There can be no doubt that what is gained is a ›richer‹ and more comprehensive point of view from which to approach narration (understood as one of the basic forms of human cultural action). Welcome as this widening of perspective may be, it still has, at least in the form in which it is currently being pursued, its problematic side, and that in several respects. For a start, it lacks a substantial empirical foundation. Narratologists – who typically have an academic background in literary studies, even the study of a single national literature alone – repeatedly call for empirically grounded studies of the production and reception of narratives, their forms, and their functions. There is (almost) no one, though, who carries out such studies, and cooperative efforts between literary scholars and linguists, for example, or psychologists or neurologists, are an exceptional occurrence at best. Thus, there has been considerable talk of cognitive psychology, ›frames‹, and ›scripts‹ for some time, but in actual fact this has brought with it neither the pursuit of an interdisciplinarity worthy of the name in practice, nor the use of corresponding approaches in empirical studies, nor the evaluation of the heuristic value of such approaches. In other words, narratological research is leaving the field of literary theory or the study of literature in the strict sense without being particularly well equipped for such ›excursions‹. It does not, that is to say, have access to appropriate corpora of non-literary narration (from the field of everyday oral narration, for example) or an investigative toolkit that has been empirically tested and methodologically evaluated in the context of interdisciplinary research.

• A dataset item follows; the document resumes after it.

DFT results

With GGA-PBEsol, we obtain for Zr3NbO8 (Amm2) a volumetric mass density of 6.274 g/cm3, an average distance from each atom to its closest neighbor of 2.059 Å, a unit-cell parameter a of 3.574 Å, a b-axis lattice constant of 7.147 Å, a lattice parameter c of 10.25 Å and a mean Nb-site bond distance (CN = 4) of 2.033 Å.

Does this mean we should call for a return to literary narration, ultimately a ›return to the text‹? That need not, in my view, be seen as an either-or alternative to the wider perspective that has been attained. Why not take one option without abandoning the other? There are, after all, many areas of interest within the specific scope of narratology that deserve closer consideration. I will close in this spirit by outlining three such lines of enquiry (also the fields we are currently seeking to describe at the University of Wuppertal’s Centre for Narrative Studies).

  1. Instead of simply continuing to pursue a ›work-internal‹ or ›structuralist‹ line, we should use the cultural studies-based approaches of recent years to inform a renewed interest in the specific features of literary narration and its possible functions in comparison to those of non-literary narration.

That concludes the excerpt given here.